The impact now evident in non-profits, like Corey’s Network, just trying to help.
“We actually had to turn a couple families away for financial help,” President and co-founder of Corey’s Network, Michelle Metje, said. “We have had some donations come in, so we are able to do some financial at this time, but we are still not up to the amount that we normally give.”
Since 2014, Metje has been helping countless families of homicide victims around the metro. She started the non-profit after her own son, Corey Laykovich, became a victim of homicide.
“For me, it is a way to keep Cory’s memory alive. Corey was very altruistic. He gave whenever he could, and never expected anything back,” Metje said.
Her organization offers counseling, guidance, and help lifting the financial burden of burying a loved one. However, on the heels of a violent year in Kansas City, Metje said the organization is almost out of funds.

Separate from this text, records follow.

{"formula": "orthorhombic Y4C5(110) on cubic LuS(100)", "xc": "ML-r²SCAN+rVV10", "interfacial contact potential [eV]": 1.21}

Estimates, from a fitted model

For each compound: ML-estimated highest zone-center phonon frequency [cm-1]; ML-estimated hardness [GPa]; ML-estimated elastic modulus [GPa]; ML-estimated formation enthalpy [eV/atom]; ML-estimated bulk modulus [GPa]
RbGa0.1Al0.9N4H8 [P4/n], 3362, 2.45, 37, -0.50, 23.8
LiAlTi₀.₃Si₁.₇O₆, 1082, 13.2, 210, -3.13, 129
Cs₂LiCd₀.₉In₀.₁C₆N₆, 2047, 1.49, 14, -0.11, 15.6
DyKTe₂, 151, 1.24, 46, -1.58, 30.0
AgFePb3O8, 614, 4.83, 100, -1.02, 133
Na₀.₉₆K₀.₀₄Cl, 181, 0.185, 35, -2.14, 24.8
CoLaO₅V, 891, 5.5, 110, -2.69, 94
Rb₂Te₀.₀₄Se₀.₉₆Cl₆, 315, 0.82, 20, -1.27, 15.8
Sn₄Ti₃Tm₂, 255, 3.91, 120, -0.59, 88
Mn₃P₂ [C2/m], 414, 6.9, 170, -0.56, 104
AuC₂CsN₂, 2262, 1.61, 18, 0.00, 13.7
Al15Ti5Bi3O37, 905, 10.2, 240, -3.08, 167
K₂NaGa₀.₉₃Cr₀.₀₇F₆, 549, 2.43, 67, -3.09, 49.1
AuNO, 1443, 2.29, 33, 0.25, 30.1
Al₃B₄In₅O₁₈, 1254, 10.5, 220, -2.56, 177
PdSb3O7, 765, 8.3, 130, -1.37, 95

Estimates, from a fitted model

# ML-estimated electronic dielectric constant; ML-estimated thermal conductivity [W m⁻¹ K⁻¹]; ML-estimated volume per atom [Å³]; ML-estimated incompressibility [GPa]
Ho2CdH2O5: 3.68 2.32 11.46 114
DyInO3: 3.80 9.1 13.99 165
Al0.4In0.6N: 5.3 20.4 13.14 159
Mn0.8835Al0.0465O (Fm-3m): 4.60 5.7 11.04 152
Tl2HgGe3S8: 6.1 0.59 24.8 25.7
TlFe2Cl5: 3.56 0.92 24.4 22.3
Al0.64In0.13B0.23Li0.05N0.95: 4.39 7.0 10.42 184
RhBe2F7 (P21/c): 2.24 4.07 11.72 33.0
CaV2CdO7: 3.93 2.27 13.59 79
LiTiNbO5 (Pnma): 4.61 2.51 11.95 108
Cd0.96Zn0.04As2: 11.2 1.90 25.1 45.0
V4SiS8: 11.3 2.15 17.25 85
Ag4Sb7S12: 9.9 0.57 23.6 27.2
PdBr: 7.5 8.1 22.7 32.1
RbBr0.3F0.7 (Fm-3m): 2.14 1.33 27.6 23.4
TlO3 (Pnma): 5.3 2.67 13.18 76
Mg0.95Fe0.05O: 3.04 15.0 9.42 166
PrBAs2: 12.4 5.9 19.70 93
K4AsSnAuO8: 3.06 1.26 16.27 49.7
PbBr4: 4.84 0.55 36.1 11.3
KV2S5: 6.6 1.57 22.0 23.8
Sr3In2O5Cl2: 3.59 2.56 17.02 85
LiPrO2: 4.07 2.38 12.90 109
TmBiO3 (Pnma): 5.2 1.39 14.70 101
K2SnHgO4 (P31): 3.39 2.07 17.15 54
Fe2Te3PbO12: 4.87 3.10 12.90 98
NaTlF2: 2.90 1.04 17.35 33.2
C0.3N0.7: 3.09 8.8 12.53 12.0
K9Eu3Ge3Sb2S20: 4.47 0.93 26.8 25.7
Nd0.3VBi0.7O4 (I41/amd): 4.96 2.02 14.34 96
K2HgGeSe4: 5.6 0.62 27.6 21.4
Zn3Sn3W2F24: 2.51 1.03 14.86 29.7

# Neural-network predictions for possibly hypothetical materials

Calculations on substitutional H on the O site in layered perovskite Ca₃Ti₂O₇ (in the growth limit that most favours this defect) with ML-r2SCAN with HSE06 band edges (remark: further charges may be stable) yield a midgap formation energy of -0.91 eV.
With ML-DFT-r2SCAN, we obtain for copper sulphate (CuSO₄) (C2/c) a bulk modulus B_0 of 31.8 GPa.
| Compound | Space group | System | Theory | Result |
|---|---|---|---|---|
| Ce2Al2Te5S2 | I4/mmm | - | ML-r2SCAN meta-GGA | m_h* (DOS) 2.44 m_0 |
| KMnBi | P4/nmm | - | ML-r2SCAN meta-GGA | magnetic transition temperature (MFA) 671 K |
| YCuCeSe4 | Imma | absolute temperature 300 K | ML-r2SCAN meta-GGA | heat-capacity-weighted phonon–phonon linewidth in per cent of frequency 2.52 |
| Tl2ZrTe3 | C2/m | absolute temperature 300 K | ML-r²SCAN+rVV10 | lattice thermal conductivity at a grain size of 100 nm 0.50 W/mK |
| tetragonal TiAlN2 (001) [rock salt (100)] deposited on tetragonal CuGaSe2 (101) | - | - | ML-r²SCAN+rVV10 | interfacial dipole -2.90 eV |
| Ir2WSi2 | P3 | - | ML-r2SCAN meta-GGA | second-order elastic constant C33 430 GPa |
| TiAuIn | R3m | absolute temperature 300 K | ML-r2SCAN meta-GGA | lattice thermal conductivity at a grain size of 100 nm 3.66 W/mK |
| CrMoO4F4 | Cmc21 | - | ML-r2SCAN meta-GGA | F_vib including zero-point energy at 100 K 68.6 meV per atom |
| Tl4TeBr2 | I-42d | - | ML-r²SCAN+rVV10 | c-axis hole mass m_h,c 0.78 m_0 |
| HfGeSe3 | Pnma | absolute temperature 300 K | ML-r²SCAN+rVV10 | lattice thermal conductivity at a grain size of 100 nm 1.79 W/mK |
| Ag2ZnSnTe3S | Cm | - | ML-r2SCAN meta-GGA | r2SCAN-calculated gap in the absence of spin-orbit effects 0.13 eV |
| Hf4AsTe5 | C2/m | - | ML-r²SCAN+rVV10 | reflectivity (633 nm) 48.5 % |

{"compound": "Pd8Cu", "space_group": "I4/mmm", "method": "ML-r2SCAN meta-GGA", "formation energy [eV per atom]": -0.03}
{"compound": "Ag2CrSe2F", "space_group": "Pmmn", "method": "ML-r2SCAN meta-GGA", "formation energy [eV per atom]": -0.84}
{"compound": "TaTi2NbC3N", "space_group": "I-4m2", "method": "ML-r2SCAN meta-GGA", "formation energy [eV per atom]": -1.07}
{"compound": "Mn4O3F5", "space_group": "Imm2", "method": "ML-r2SCAN+U", "formation energy [eV per atom]": -2.46}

“We served over 62 families last year. For us to turn someone away, it’s heartbreaking, and it’s heartbreaking for everyone on the board of directors,” Metje said.
There were 148 homicides in Kansas City in 2019 alone, 10 more than 2018. If you include the handful of homicides in outlying areas, including Raytown, Independence and KCK, Metje says the demand is stretching the non-profit thin.
Right now, the organization reportedly has enough funds to donate towards a few more funerals.
Metje said she is remaining optimistic the donations will start rolling-in, so she, and others, can continue to walk in their purpose.
“What we are trying to do is just one act of altruism. A true gift. With nothing in expectation as far as anyone giving us anything back. We just want to be able to give that for their cause, or for their need,” Metje said.